The only real competition threatening corporate media's stranglehold on official "truth" comes from the internet. It's job is turning our brains into Cream of Wheat and the internet is the best antidote.

We have broadband, YouTube, blogs, forums, discussion groups, political organizing, access to newspapers published in actual free countries -- all taking place in plain sight. I don't think the power elites can afford to allow this nonsense to continue for much longer. People with unconventional (read: humanitarian) ideas are the implacable enemy of those getting rich and powerful via the status quo, and these dissenters will not be tolerated forever.

To the overlords, libraries and independent publishers and book stores are bad enough. But fortunately for "them," libraries are ill-attended, it's getting harder to publish unorthodox material in the US, and independent book stores are getting killed by the Barnes & Nobles of the world.

Not so the internet. It's become the alternate universe for hundreds of millions of people who know and understand that the official story is always and inevitably bullshit. That altruism has never been a function of governments. That governments are always at war with "the people" they pretend to watch out for. That, as the Commander Guy pointed out in a rare moment of clarity, dictatorships ARE easier to run than representative democracies. That power exists solely to perpetuate itself and, when threatened, will defend its position with anything and everything in the arsenal.

Now that's a hell of an alternate narrative, raised as we are on the American creation myth in which the US always acts out of decency and its abiding devotion to human rights. And the internet is the conveyor belt that carries this alternative universe of actual facts, and the seditious thoughts and attitudes and movements they inspire, around the world in less time than it takes a cat to sneeze (as one of mine just did).

Which brings us to "Endgame," as the DHS apparently calls HR 1955 / SB 1959, known officially as The Violent Radicalization and Homegrown Terrorism Prevention Act of 2007.

Among its dozens of disgusting provisions, this bill, which will probably become the law of the land, actually claims that:

(2) The promotion of violent radicalization, homegrown terrorism, and ideologically based violence exists in the United States and poses a threat to homeland security.

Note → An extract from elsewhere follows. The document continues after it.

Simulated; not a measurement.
{"formula": "FePdMnAl", "space_group": "I4mm", "property": "random alloy", "of": {"alloy": "(Fe1-xPdx)2MnAl", "x": 0.5}, "method": {"name": "r²SCAN on a special quasirandom cell of 64 atoms, at 0 K and without the entropy of mixing", "program": "The DFT code, and icet 4.0 for the arrangement", "known_error": "We have no test on such alloys, and in our tests on eight alloys of two metals, the mixing energy missed the measured or fitted one by 17 meV per atom on average, and by 48 in Cu–Au."}, "notes": ["In our tests on small cells of metals, the k-points left errors of up to 4 meV per atom in the mixing energy. That couldn't be checked here, and the error may be larger.", "In our tests on metals, r²SCAN made strong magnets' moments 14% too large on average, and gave moments to many that have no magnetic order, which can also shift a mixing energy.", "The distances are means over each shared site's 14 nearest atoms.", "r²SCAN puts the magnetic metals Cr, Fe and Co too low in energy beside many of their compounds, so one that has been made can seem unstable, most of all where that element is among its competing phases. In our tests, the formation energies of CoSb, Co₂P, Zr₂Co, HfCo₂, FeGe, FeSi and Cr₃Si lay about 0.1 to 0.2 eV per atom above measured ones, but those of Pt's alloys with Cr or Fe (CrPt₃, FePt, FePt₃ and Fe₃Pt) lay about as far below."], "structure": {"cell": {"a": 4.205, "c": 6.182}, "sites": [[{"Fe": 0.5, "Pd": 0.5}, "4b", 0, 0.5, 0], ["Mn", "2a", 0, 0, 0.2516], ["Al", "2a", 0, 0, 0.7459]], "relaxed_in": "r²SCAN", "starting_structure": "one between the relaxed Fe2MnAl and Pd2MnAl, both begun in the structure of Fe2MnAl, which is a calculated one from the Materials Project"}, "values": {"mixing_energy_meV_per_atom": 53.3, "interaction_parameter_eV_per_shared_site": 0.426, "formation_energy_eV_per_atom": -0.357, "net_spin_moment_μB_per_atom": 0.0, "mean_sizes_of_spin_moments_in_atomic_spheres_μB": {"Fe": 2.53, "Pd": 0.06, "Mn": 3.68}, "density_g_per_cm3": 7.42, "volume_Å3_per_atom": 13.66, "volume_above_vegards_law_percent": -1.1, "mean_nearest_neighbour_distances_Å": {"Fe–Fe": 2.98, "Fe–Pd": 3.04, "Fe–Mn": 2.58, "Fe–Al": 2.6, "Pd–Pd": 3.01, "Pd–Mn": 2.64, "Pd–Al": 2.62}}, "ground_state": {"method": "r²SCAN", "program": "dft", "energy_above_hull_meV_per_atom": 109}, "notes_on_the_results": {"notes": ["Pd2MnAl keeps this space group, but differs much from Fe2MnAl in its atoms' places or its cell's shape, and the mixing energy and Vegard's law are taken from that form.", "By a learned potential, Pd2MnAl would distort in this structure and gain 5 meV per atom. Its energy and volume leave that out, while the alloy's cell was free to distort, so the mixing energy may be too low, and the departure from Vegard's law may be the distortion's.", "Among measured and predicted phases the hull is of PdAl (P2_13), Fe5Al (C2/m), Mn and MnPd (P4/mmm), and lies 56 meV per atom below those end members.", "The cell's spins were started in the antiferromagnetic order that was found for Fe2MnAl. No other start was tried, so a lower state may exist, and a real alloy's spins may be disordered. The mixing energy is taken from each end member's own lowest state, which for Pd2MnAl is antiferromagnetic.", "The structure is the supercell's average, in Fe2MnAl's symmetry, and the atoms lie up to 0.17 Å from its sites. A learned potential took the relaxation's first steps, and DFT finished it.", "The formation energy is relative to ferromagnetic bcc Fe, fcc Pd (ferromagnetic in r²SCAN, unlike the real metal; the moments lower that metal by about 10 meV per Pd atom), antiferromagnetic δ-Mn (lower in r²SCAN than its usual form) and fcc Al."]}, "run_times": {"this_property": ["r²SCAN single point, 24 runs: from 4 s (4 atoms, 1,024 k-points, light settings) to 20 s (8 atoms, 512 k-points, spin-polarised, light settings) on 4 vCPUs, summing to 3.2 min.", "r²SCAN relaxation, 8 runs (spin-polarised): from 9 s (4 atoms, 9×9×9 k-mesh, 6 steps) to 51 s (4 atoms, 16×16×16 k-mesh, 5 steps) on 4 vCPUs, summing to 3.7 min.", "r²SCAN single point, 3 runs (8 atoms, 512 k-points, spin-polarised, light settings): 19 to 65 s each on 4 vCPUs, summing to 1.8 min.", "r²SCAN single point with band energies (8 atoms, 968 k-points, bands at 205 k-points, spin-polarised): 50 s on 4 vCPUs (AMD EPYC).", "The learned potential PET-OMat, first guess at the structure, which DFT may not use (8 atoms): 8 s on 4 vCPUs (Intel Xeon).", "r²SCAN single point, 16 runs (spin-polarised): from 10 s (8 atoms, 72 k-points) to 33 s (8 atoms, 768 k-points) on 4 vCPUs (AMD EPYC), summing to 4.9 min.", "r²SCAN single point, 10 runs (spin-polarised): from 12 s (16 atoms, 256 k-points, light settings) to 8.5 min (64 atoms, 5×5×5 k-mesh) on 16 vCPUs (AMD EPYC), summing to 12 min.", "r²SCAN relaxation, 11 runs (spin-polarised): from 15 s (8 atoms, 360 k-points, 9 steps) to 10 min (64 atoms, 4×4×4 k-mesh, 7 steps) on 16 vCPUs (AMD EPYC), summing to 15 min.", "r²SCAN relaxation, 2 runs (8 atoms, 128 k-points, spin-polarised): 11 s (2 steps) and 27 s (7 steps) on 4 vCPUs (AMD EPYC).", "r²SCAN single point with band energies (16 atoms, 432 k-points, bands at 112 k-points, spin-polarised): 35 s on 16 vCPUs (AMD EPYC).", "The learned potential PET-OMat, relaxations of the shaken end members, with the choice of their supercell (64 atoms): 25 s on 4 vCPUs (Intel Xeon).", "icet and the learned potential PET-OMat, search for a special quasirandom structure, and its relaxation to start DFT from (64 atoms): 27 s on 4 vCPUs (Intel Xeon).", "Together these used 8.2 vCPU-hours.", "Its runs, timed or not, include those on its pure end members."]}}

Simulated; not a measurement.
{"formula": "Li3Ba2US6", "space_group": "C2/m", "property": "refractive index and optical absorption", "method": {"name": "r²SCAN+rVV10 by independent particles, moved to HSE06's gap, without excitons, local fields, phonons or spin–orbit coupling", "program": "dft", "known_error": "We have no test on magnets, and in our tests on 54 other crystals with direct gaps over 1.2 eV, it missed the refractive index measured below the gap by 3% on average."}, "notes": ["In a magnet one shift for all transitions is crude, and those within an ion's own shell, which colour many such crystals, are missing. With uranium, spin–orbit coupling could lower the edge by anything from almost nothing to about 1.2 eV, and no value from this spectrum is corrected for that. If p, d or f levels of uranium form a band edge, spin–orbit coupling mixes them, which can brighten a weak or forbidden transition, though not one that parity forbids, and can shrink the spread between polarisations. r²SCAN+rVV10 misplaces the f levels of uranium, so the transitions from or to them are unreliable.", "Spin–orbit coupling, which is left out, splits a partly filled f shell, and may change the gap and this spectrum markedly.", "The onsets share the error of HSE06's gap. We have no test on such magnets, and in our tests on four magnetic dioxides of actinides HSE06 missed the measured gap by 0.3 eV on average.", "The remaining notes are on the crystal's structure and ground state.", "A partly filled 5f shell has several states in r²SCAN, and a calculation can end in one that is up to 0.1 eV per atom above the lowest, with another gap and another ranking of the magnetic orders.", "The ground state's moments on uranium are the spins alone, without the orbital moments that spin–orbit coupling brings. The real moments on uranium, and their order, may be quite different, or they may vanish.", "r²SCAN puts the filled 5f levels of uranium too high and the empty ones too low, so the real gap may be much wider than r²SCAN's.", "With spin–orbit coupling a gap in r²SCAN+rVV10 is usually too narrow, so it needn't be nearer the real one than the gap without.", "r²SCAN+rVV10 can choose the wrong magnetic order, or give one to a crystal that really has none."], "caution": "Some of these results are doubtful; see the notes after them.", "structure": {"cell": {"a": 7.198, "b": 13.659, "c": 6.373, "beta": 110.41}, "sites": [["Li", "2a", 0, 0, 0], ["Li", "4g", 0, 0.3918, 0], ["Ba", "4h", 0, 0.176, 0.5], ["U", "2d", 0, 0.5, 0.5], ["S", "4i", 0.2629, 0, 0.7315], ["S", "8j", 0.217, 0.3634, 0.7677]], "relaxed_in": "r²SCAN+rVV10", "starting_structure": "a calculated one from the Alexandria database"}, "values": {"refractive_index_at_long_wavelengths": 2.18, "electronic_permittivity": 4.77, "refractive_index_at_589_nm": 2.29, "refractive_index_at_589_nm_by_polarisation": {"at 45° from c": 2.27, "along b": 2.3, "at 24° from a": 2.3}, "birefringence_at_long_wavelengths": 0.037, "birefringence_at_589_nm": 0.036, "abbe_number": 14, "onset_of_direct_absorption_at_1_per_μm_eV": 3.41, "onset_above_band_gap_eV": 0.59, "onset_of_direct_absorption_at_10_per_μm_eV": 3.67, "direct_absorption_at_589_nm_per_μm": 0, "efficiency_of_an_ideal_solar_cell_0.5_μm_thick_by_direct_absorption_percent": 2.6}, "ground_state": {"method": "r²SCAN+rVV10", "program": "dft", "energy_above_hull_meV_per_atom": 65, "magnetic_order": "antiferromagnetic"}, "notes_on_the_results": {"notes": ["Every transition is moved up by 1.29 eV, which makes the least direct gap 2.82 eV, as in HSE06. That is also its band gap, to within 0.02 eV.", "The transition across r²SCAN+rVV10's least direct gap is forbidden or nearly so: its Kane energy 2|p|²/m is under 0.01 eV. The first transition at that point whose mean Kane energy is 1 eV or more lies 2.75 eV higher.", "Direct absorption that is under 1 per μm, but can still matter in a thick piece, begins at the least direct gap of 2.82 eV.", "Some polarisation reaches 1 per μm at 2.84 eV, but from 2.93 to 3.25 eV none does, and only at 3.47 eV do they all. The first polarisation lies along a and the last nearly perpendicular to the bc plane, 25° apart. In between, the strongest absorption falls back to 0.00 per μm, at 3.06 eV.", "Up to 10 eV, the mean ε₂, smoothed by 0.1 eV, has peaks of 3.6 at 4.0 eV, 5.6 at 6.2 eV and 6.1 at 9.2 eV.", "Sunlight (AM1.5G) offers 3.0 mA/cm² above the band gap of 2.81 eV, of which a film 500 nm thick on a mirror, with no reflection at its front, absorbs 1.1. With only the radiative loss of a perfect absorber with that gap, a film's efficiency would be 2.6%.", "A weaker band lies below the main absorption, and the onset at 1 per μm may be either's."]}, "run_times": {"this_property": ["HSE06 single point with band energies, 2 runs (24 atoms, 12 k-points, bands at 4 k-points, spin-polarised): 10 to 16 min each on 16 vCPUs (Intel Xeon).", "PBEsol+U single point, 2 runs (24 atoms, 9 k-points, spin-polarised): 31 to 59 s each on 4 vCPUs (Intel Xeon).", "PBEsol+U search for the lowest filling of the orbitals (24 atoms, 9 k-points, spin-polarised, light settings): 37 s on 4 vCPUs (Intel Xeon).", "r²SCAN+rVV10 single point with independent-particle optics, 2 runs (24 atoms, 80 k-points, spin-polarised): 2.6 min (1 k-point for the optics, 86 empty bands) and 42 min (152 empty bands, k·p interpolation between the k-points) on 16 vCPUs (Intel Xeon).", "Together these used 19 vCPU-hours."]}}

(3) The Internet has aided in facilitating violent radicalization, ideologically based violence, and the homegrown terrorism process in the United States by providing access to broad and constant streams of terrorist-related propaganda to United States citizens.


Um... that would be you and me, and everybody else on this and any other forum, blog or news and information site that isn't exclusively devoted to singing the praises of BushCo and all it stands for.

I somehow doubt that the intended targets here are Freerepublic, Aryan Nations, the Army of God or any of the more horrifically violent and insane right-wing web sites that promote misogyny, racism, bigotry, hatred, intolerance and mass slaughter of brown and black people, all sanctified by some twisted version of religion called Christian Identity or Dominionism. Nope, not with this administration and this DoJ deciding who the evil doers are.

Google now, or forever hold your peace.


wp

This was based on a previous post of mine on the same general theme, then modified extensively.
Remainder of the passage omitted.